▶ _About this task_
If a line of the data below holds the word "effective", list it.

Collection entries:

::::::::

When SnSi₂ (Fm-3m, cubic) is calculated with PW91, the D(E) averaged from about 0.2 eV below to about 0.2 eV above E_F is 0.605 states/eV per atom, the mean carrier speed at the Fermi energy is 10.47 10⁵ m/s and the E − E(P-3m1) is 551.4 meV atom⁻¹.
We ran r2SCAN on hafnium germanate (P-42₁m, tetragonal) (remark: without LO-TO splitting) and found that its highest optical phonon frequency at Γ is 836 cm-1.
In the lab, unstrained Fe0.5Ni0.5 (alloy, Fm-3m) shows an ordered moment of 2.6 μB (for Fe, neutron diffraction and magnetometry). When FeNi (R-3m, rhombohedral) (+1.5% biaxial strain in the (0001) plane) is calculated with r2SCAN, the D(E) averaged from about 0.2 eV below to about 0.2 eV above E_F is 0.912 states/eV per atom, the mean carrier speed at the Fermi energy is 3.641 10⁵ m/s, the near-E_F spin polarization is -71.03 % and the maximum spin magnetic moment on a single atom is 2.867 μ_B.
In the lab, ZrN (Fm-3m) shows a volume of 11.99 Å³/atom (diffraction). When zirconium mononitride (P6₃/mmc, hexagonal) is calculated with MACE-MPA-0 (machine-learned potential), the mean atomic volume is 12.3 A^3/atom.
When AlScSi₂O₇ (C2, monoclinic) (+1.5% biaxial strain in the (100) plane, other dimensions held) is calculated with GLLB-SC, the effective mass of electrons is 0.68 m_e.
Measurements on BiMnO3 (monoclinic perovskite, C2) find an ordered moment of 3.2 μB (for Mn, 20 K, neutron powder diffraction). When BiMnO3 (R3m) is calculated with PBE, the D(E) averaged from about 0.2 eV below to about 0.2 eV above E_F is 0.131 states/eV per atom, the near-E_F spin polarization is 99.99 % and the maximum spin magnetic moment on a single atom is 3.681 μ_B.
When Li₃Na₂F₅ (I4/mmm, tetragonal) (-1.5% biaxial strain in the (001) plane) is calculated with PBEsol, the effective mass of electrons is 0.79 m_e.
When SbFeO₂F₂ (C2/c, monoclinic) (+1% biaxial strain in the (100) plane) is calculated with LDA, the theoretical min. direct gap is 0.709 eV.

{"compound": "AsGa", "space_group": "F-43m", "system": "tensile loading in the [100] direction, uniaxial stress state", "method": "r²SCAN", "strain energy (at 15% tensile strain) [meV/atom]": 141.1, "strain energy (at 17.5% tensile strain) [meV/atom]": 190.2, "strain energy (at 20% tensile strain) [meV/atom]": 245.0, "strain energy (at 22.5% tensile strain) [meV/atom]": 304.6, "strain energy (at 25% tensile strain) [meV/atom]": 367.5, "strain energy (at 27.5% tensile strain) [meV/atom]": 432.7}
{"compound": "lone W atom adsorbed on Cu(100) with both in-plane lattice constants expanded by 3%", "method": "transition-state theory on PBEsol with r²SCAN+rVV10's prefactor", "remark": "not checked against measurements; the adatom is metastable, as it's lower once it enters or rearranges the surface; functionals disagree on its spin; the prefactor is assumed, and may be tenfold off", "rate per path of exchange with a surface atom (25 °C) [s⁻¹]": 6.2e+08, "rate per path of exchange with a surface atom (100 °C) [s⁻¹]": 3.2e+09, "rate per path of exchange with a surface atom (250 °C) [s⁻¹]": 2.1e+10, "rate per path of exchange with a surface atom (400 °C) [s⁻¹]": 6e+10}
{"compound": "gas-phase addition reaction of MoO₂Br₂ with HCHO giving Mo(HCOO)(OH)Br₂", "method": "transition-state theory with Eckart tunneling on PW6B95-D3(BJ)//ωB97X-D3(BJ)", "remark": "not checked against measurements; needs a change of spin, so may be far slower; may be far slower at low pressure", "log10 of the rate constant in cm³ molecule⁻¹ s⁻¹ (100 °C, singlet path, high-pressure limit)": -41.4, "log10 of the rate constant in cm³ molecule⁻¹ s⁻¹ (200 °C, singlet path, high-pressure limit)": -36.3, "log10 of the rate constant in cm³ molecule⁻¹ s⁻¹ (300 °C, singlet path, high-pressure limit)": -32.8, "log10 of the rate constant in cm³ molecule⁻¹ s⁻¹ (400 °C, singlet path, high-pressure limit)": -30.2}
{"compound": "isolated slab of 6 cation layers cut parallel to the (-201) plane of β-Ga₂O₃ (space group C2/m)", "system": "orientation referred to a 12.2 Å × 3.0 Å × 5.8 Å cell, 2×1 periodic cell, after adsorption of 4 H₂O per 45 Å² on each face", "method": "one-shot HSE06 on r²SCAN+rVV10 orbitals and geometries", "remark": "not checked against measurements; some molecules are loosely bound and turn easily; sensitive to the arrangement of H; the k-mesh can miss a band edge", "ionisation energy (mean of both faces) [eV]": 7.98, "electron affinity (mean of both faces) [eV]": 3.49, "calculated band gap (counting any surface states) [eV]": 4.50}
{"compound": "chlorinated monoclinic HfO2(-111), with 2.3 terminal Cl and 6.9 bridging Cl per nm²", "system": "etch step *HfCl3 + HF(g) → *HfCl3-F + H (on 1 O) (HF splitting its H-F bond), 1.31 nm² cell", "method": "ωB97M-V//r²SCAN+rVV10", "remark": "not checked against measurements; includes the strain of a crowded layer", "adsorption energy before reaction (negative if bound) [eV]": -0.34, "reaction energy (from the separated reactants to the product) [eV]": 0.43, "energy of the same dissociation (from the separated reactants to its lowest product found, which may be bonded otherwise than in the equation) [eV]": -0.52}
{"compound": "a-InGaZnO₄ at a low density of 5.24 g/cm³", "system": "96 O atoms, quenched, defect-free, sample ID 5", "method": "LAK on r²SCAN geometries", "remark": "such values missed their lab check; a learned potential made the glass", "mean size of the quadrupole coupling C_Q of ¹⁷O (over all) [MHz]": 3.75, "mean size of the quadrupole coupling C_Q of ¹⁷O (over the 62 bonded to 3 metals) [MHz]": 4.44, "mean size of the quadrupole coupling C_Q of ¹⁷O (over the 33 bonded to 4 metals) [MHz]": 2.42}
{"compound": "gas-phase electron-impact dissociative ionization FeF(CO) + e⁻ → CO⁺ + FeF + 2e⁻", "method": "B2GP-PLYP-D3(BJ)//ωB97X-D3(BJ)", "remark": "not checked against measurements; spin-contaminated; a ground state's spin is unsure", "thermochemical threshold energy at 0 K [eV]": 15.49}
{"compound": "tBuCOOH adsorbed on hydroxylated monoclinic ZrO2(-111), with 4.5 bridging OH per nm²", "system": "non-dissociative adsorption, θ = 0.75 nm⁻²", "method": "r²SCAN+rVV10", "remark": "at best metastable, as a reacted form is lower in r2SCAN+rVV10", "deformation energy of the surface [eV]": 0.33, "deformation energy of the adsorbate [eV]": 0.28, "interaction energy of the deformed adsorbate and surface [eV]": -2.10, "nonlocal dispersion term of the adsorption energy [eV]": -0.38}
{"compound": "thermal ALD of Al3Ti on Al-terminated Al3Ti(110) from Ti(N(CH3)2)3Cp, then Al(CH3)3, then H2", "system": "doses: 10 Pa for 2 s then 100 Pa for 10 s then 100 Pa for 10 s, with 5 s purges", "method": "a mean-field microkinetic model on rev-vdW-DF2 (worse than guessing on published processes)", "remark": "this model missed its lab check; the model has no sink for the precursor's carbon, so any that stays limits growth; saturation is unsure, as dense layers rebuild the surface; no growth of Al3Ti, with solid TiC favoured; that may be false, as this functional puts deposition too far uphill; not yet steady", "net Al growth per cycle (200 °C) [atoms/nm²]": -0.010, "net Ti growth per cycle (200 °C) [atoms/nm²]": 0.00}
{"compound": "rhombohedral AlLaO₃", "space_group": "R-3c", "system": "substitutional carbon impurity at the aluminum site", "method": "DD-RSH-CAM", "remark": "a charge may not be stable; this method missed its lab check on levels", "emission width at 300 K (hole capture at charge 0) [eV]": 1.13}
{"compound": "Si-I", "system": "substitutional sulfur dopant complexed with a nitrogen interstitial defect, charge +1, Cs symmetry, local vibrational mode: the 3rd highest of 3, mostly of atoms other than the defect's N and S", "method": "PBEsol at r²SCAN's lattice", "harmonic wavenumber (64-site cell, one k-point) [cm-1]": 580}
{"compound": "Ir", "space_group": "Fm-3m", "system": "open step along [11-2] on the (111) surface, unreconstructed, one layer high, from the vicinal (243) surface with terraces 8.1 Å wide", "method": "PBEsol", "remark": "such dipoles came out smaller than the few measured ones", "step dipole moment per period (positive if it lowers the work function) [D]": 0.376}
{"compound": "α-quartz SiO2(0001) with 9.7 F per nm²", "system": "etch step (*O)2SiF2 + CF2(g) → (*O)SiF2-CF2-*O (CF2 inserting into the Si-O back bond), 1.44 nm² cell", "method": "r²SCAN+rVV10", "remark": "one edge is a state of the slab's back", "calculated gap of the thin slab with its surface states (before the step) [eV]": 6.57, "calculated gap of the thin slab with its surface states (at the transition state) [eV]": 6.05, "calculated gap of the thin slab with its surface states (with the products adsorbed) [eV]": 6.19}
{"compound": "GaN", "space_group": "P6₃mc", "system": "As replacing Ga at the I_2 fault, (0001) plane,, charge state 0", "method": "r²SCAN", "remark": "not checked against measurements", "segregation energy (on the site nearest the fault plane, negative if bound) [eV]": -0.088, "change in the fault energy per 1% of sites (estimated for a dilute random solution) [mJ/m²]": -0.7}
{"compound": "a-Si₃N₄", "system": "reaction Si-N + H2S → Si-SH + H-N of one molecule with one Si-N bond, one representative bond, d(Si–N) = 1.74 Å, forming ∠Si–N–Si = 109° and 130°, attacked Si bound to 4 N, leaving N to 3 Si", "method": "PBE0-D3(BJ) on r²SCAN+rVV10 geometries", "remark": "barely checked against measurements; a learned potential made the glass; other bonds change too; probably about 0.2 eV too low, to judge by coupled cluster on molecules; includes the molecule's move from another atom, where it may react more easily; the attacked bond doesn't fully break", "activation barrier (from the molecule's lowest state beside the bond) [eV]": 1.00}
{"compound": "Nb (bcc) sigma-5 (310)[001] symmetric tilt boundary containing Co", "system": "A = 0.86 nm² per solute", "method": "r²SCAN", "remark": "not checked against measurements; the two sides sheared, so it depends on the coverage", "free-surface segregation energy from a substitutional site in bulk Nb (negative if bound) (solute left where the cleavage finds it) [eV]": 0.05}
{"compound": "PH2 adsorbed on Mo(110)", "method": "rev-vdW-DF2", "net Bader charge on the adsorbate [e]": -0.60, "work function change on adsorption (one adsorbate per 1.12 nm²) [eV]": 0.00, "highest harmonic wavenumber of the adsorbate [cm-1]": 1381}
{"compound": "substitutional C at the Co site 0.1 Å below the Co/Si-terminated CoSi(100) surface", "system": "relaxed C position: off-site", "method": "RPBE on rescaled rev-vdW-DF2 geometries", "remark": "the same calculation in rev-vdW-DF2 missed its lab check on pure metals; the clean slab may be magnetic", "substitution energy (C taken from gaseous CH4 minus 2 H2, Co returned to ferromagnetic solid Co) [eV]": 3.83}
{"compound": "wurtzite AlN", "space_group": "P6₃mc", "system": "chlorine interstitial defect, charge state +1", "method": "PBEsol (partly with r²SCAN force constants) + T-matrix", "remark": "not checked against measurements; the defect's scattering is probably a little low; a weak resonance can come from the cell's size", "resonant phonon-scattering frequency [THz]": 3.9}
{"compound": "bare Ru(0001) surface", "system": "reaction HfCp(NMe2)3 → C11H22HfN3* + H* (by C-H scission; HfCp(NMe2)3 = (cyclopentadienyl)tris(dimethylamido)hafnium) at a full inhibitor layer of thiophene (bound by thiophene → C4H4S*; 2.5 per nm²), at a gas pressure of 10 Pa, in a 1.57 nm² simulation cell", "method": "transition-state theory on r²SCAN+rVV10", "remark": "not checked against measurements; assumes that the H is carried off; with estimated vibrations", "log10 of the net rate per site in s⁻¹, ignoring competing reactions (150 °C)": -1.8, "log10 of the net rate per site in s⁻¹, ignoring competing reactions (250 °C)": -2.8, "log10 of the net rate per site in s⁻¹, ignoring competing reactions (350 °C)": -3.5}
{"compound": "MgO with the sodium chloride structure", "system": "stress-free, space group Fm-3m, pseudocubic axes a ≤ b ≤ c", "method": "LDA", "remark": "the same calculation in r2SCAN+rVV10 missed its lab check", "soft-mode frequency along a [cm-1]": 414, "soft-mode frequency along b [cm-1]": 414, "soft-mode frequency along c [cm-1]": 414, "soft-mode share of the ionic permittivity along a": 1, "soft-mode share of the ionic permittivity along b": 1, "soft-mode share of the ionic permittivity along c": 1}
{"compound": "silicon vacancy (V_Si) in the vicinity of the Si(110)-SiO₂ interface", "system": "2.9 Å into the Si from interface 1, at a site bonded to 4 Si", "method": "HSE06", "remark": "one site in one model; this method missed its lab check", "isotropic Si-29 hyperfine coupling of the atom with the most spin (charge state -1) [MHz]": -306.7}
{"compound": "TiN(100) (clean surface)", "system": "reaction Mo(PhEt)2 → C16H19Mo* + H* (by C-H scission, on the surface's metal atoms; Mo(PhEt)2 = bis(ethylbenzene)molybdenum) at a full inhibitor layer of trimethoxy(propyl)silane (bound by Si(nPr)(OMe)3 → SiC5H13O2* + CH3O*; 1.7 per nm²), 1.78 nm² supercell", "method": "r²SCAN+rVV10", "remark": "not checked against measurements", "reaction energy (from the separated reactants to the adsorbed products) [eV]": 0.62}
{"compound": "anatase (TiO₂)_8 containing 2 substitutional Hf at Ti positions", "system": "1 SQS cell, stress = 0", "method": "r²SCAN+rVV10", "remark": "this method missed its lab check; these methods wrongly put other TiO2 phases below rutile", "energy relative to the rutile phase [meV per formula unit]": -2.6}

::::::::

▶ _Result of this task_
When AlScSi₂O₇ (C2, monoclinic) (+1.5% biaxial strain in the (100) plane, other dimensions held) is calculated with GLLB-SC, the effective mass of electrons is 0.68 m_e.
When Li₃Na₂F₅ (I4/mmm, tetragonal) (-1.5% biaxial strain in the (001) plane) is calculated with PBEsol, the effective mass of electrons is 0.79 m_e.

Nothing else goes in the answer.